- [WORK REQUIRED] Scan the entries below for "vacancy" and copy each line that holds it.

- [GIVEN DATA]
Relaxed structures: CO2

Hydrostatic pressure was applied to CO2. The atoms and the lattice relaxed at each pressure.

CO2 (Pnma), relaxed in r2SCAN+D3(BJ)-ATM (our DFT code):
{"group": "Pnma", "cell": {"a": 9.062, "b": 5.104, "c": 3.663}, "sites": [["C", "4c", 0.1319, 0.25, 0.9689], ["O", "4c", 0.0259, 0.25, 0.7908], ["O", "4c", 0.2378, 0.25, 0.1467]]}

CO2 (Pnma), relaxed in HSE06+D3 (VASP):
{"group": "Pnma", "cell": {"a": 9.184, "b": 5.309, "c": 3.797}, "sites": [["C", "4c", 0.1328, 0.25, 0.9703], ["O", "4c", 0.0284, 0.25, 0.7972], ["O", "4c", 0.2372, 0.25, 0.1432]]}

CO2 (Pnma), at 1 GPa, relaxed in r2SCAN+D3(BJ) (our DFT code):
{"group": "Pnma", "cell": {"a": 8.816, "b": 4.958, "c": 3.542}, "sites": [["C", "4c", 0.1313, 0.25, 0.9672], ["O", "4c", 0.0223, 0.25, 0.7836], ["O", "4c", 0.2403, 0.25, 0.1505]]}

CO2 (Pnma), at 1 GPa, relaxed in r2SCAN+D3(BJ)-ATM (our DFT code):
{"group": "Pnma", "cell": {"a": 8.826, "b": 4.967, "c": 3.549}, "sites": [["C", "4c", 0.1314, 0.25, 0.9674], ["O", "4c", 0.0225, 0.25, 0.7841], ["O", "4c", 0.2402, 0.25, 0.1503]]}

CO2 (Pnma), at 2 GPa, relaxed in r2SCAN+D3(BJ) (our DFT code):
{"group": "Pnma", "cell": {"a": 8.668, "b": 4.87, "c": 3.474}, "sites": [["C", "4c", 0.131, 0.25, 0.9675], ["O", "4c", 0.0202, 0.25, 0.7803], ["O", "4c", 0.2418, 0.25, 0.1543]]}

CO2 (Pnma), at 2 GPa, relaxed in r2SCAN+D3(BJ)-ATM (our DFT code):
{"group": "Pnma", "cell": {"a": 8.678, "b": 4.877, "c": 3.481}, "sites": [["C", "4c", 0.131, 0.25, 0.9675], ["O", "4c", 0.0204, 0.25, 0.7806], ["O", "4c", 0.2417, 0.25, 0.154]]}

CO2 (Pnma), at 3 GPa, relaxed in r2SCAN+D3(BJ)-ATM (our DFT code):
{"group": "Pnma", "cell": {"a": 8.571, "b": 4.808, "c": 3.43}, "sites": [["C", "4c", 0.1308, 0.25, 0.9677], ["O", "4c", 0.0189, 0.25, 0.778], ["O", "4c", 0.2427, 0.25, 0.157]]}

...

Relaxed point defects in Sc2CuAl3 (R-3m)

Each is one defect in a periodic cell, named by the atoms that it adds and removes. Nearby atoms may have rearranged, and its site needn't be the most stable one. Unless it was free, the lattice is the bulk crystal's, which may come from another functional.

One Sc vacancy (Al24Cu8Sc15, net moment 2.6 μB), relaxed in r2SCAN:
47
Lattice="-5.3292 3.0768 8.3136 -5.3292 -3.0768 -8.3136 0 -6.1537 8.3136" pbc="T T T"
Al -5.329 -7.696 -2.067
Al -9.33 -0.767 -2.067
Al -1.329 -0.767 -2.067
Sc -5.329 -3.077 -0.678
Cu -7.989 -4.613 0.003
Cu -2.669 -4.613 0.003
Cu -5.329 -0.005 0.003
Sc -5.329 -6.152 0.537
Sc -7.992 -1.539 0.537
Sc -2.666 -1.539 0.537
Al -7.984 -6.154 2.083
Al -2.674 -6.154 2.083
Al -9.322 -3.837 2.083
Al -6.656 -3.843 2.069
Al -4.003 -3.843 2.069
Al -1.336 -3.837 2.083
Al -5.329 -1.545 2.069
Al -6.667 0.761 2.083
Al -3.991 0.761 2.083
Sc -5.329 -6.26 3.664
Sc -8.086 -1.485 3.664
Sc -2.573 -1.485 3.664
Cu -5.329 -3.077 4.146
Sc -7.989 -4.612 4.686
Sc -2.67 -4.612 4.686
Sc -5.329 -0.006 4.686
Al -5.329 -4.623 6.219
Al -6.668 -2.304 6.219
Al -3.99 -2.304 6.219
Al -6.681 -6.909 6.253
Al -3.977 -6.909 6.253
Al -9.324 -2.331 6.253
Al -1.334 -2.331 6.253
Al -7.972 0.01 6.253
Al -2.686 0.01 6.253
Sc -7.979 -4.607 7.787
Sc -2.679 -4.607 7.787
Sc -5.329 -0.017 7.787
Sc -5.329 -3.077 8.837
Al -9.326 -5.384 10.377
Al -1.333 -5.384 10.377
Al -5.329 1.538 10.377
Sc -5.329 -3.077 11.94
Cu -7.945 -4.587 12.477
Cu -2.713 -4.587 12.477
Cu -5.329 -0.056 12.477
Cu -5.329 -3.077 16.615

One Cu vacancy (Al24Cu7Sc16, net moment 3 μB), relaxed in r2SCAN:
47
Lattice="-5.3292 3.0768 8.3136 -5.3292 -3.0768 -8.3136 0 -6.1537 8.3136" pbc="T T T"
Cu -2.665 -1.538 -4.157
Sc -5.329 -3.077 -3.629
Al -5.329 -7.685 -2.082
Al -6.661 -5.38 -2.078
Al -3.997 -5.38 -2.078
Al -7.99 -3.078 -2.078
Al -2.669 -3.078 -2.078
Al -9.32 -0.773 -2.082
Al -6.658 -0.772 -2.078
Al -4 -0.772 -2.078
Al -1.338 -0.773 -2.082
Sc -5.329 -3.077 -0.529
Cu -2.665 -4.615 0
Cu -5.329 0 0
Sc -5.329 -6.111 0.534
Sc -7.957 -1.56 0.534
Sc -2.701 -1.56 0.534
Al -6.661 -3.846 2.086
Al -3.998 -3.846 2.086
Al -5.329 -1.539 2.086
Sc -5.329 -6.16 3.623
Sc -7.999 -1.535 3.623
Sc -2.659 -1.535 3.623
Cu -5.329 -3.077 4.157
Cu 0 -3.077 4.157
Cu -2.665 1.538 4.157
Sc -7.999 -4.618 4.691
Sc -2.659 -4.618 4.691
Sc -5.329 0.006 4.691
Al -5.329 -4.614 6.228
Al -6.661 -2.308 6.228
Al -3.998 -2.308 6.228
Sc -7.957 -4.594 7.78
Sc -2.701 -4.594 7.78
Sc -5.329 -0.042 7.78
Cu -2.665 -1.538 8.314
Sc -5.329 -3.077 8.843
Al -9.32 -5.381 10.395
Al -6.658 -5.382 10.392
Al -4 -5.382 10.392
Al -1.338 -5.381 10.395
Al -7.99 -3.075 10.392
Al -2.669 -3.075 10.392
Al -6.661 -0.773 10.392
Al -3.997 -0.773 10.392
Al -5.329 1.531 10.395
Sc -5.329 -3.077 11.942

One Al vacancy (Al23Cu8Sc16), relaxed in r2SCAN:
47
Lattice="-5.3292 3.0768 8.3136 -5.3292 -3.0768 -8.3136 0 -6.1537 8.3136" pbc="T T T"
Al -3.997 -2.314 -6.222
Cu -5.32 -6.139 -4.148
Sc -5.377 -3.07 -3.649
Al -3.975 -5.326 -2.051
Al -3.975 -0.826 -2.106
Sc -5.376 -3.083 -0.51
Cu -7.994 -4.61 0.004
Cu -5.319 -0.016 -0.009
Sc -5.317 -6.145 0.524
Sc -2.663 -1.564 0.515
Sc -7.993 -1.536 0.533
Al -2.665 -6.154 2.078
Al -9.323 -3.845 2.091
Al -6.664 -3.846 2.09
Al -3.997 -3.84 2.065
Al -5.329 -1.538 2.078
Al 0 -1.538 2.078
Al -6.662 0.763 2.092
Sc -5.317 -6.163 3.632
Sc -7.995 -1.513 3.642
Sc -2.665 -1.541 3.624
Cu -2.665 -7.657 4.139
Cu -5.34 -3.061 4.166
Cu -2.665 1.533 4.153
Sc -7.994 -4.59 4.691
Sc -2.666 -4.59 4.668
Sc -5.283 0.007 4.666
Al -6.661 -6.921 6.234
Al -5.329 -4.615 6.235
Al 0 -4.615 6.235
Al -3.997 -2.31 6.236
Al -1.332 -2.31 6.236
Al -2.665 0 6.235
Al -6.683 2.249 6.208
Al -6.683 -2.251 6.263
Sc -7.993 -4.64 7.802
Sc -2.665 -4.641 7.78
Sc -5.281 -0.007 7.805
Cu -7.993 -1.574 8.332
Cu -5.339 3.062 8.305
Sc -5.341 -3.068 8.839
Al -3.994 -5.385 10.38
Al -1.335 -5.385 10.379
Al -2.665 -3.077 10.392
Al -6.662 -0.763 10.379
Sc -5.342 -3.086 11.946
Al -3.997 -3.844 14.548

...

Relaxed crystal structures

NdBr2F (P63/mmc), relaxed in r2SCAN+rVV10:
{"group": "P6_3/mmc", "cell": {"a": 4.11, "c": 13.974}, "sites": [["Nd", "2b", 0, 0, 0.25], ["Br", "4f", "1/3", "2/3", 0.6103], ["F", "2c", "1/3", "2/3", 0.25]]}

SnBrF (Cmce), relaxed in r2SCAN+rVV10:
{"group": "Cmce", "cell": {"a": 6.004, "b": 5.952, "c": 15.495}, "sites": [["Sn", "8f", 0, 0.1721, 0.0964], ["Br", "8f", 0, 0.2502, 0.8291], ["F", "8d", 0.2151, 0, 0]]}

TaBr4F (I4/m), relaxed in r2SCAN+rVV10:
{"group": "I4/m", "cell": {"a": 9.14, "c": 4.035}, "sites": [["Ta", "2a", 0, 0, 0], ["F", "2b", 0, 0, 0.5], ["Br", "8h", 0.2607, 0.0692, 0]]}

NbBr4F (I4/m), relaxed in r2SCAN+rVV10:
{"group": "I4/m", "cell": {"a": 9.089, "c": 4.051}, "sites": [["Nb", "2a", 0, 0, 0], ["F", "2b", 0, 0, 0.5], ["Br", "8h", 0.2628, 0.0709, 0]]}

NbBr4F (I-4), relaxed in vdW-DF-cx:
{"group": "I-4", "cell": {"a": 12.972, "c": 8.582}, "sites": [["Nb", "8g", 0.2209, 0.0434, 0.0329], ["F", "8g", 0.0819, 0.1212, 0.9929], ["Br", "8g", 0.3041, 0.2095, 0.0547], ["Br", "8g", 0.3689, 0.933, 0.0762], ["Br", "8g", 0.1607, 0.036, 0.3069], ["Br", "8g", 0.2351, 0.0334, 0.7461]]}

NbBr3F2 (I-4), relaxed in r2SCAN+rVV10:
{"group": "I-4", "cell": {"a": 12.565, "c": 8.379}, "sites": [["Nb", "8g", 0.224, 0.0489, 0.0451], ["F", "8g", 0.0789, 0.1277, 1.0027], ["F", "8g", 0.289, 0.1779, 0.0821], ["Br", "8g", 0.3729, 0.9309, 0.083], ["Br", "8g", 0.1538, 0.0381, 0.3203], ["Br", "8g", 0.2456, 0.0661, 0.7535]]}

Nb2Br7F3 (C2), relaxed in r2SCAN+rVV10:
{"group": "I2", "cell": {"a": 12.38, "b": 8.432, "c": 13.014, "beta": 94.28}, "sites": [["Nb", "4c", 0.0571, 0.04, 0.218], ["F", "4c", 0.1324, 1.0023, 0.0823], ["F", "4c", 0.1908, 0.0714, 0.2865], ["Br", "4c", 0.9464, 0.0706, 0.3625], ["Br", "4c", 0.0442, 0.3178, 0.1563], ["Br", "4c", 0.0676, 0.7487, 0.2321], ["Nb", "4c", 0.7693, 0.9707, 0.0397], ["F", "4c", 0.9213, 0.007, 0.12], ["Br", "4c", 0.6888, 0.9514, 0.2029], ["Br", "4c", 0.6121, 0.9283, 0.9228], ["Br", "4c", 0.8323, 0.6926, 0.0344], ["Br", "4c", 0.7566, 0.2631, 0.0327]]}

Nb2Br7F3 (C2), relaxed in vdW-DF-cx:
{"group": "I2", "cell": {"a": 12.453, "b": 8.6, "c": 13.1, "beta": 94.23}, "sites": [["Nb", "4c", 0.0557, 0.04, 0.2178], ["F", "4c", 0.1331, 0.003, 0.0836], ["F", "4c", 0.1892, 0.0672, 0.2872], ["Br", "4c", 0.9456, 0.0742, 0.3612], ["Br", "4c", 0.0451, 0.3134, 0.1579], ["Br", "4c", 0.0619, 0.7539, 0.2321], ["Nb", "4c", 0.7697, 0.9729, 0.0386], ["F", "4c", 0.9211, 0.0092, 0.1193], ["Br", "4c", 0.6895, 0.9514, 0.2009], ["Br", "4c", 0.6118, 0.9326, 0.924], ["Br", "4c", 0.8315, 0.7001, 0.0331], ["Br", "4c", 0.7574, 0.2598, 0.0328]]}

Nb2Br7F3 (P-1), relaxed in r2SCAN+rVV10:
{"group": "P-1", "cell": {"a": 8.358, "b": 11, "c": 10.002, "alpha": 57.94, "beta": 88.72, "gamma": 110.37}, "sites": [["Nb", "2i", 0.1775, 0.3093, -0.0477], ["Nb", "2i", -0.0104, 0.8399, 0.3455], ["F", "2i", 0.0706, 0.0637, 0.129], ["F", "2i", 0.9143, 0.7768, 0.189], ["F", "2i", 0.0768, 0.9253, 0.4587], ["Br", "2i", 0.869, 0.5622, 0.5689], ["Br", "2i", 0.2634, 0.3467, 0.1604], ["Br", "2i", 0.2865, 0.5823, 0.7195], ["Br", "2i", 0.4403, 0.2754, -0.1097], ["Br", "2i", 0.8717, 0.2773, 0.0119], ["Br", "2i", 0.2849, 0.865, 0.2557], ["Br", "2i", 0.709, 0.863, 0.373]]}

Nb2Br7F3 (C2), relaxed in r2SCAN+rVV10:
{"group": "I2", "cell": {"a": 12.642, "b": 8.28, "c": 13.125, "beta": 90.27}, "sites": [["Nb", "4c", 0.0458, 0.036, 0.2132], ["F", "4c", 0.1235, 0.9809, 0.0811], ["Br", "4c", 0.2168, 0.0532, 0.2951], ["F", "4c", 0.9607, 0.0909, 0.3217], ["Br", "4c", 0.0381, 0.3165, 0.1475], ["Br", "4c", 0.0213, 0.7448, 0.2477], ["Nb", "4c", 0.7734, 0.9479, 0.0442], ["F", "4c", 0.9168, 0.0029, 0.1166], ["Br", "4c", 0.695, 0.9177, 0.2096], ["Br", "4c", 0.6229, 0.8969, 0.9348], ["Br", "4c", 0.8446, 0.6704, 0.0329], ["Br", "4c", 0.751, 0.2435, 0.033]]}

- [RESPONSE AREA]
One Sc vacancy (Al24Cu8Sc15, net moment 2.6 μB), relaxed in r2SCAN:
One Cu vacancy (Al24Cu7Sc16, net moment 3 μB), relaxed in r2SCAN:
One Al vacancy (Al23Cu8Sc16), relaxed in r2SCAN:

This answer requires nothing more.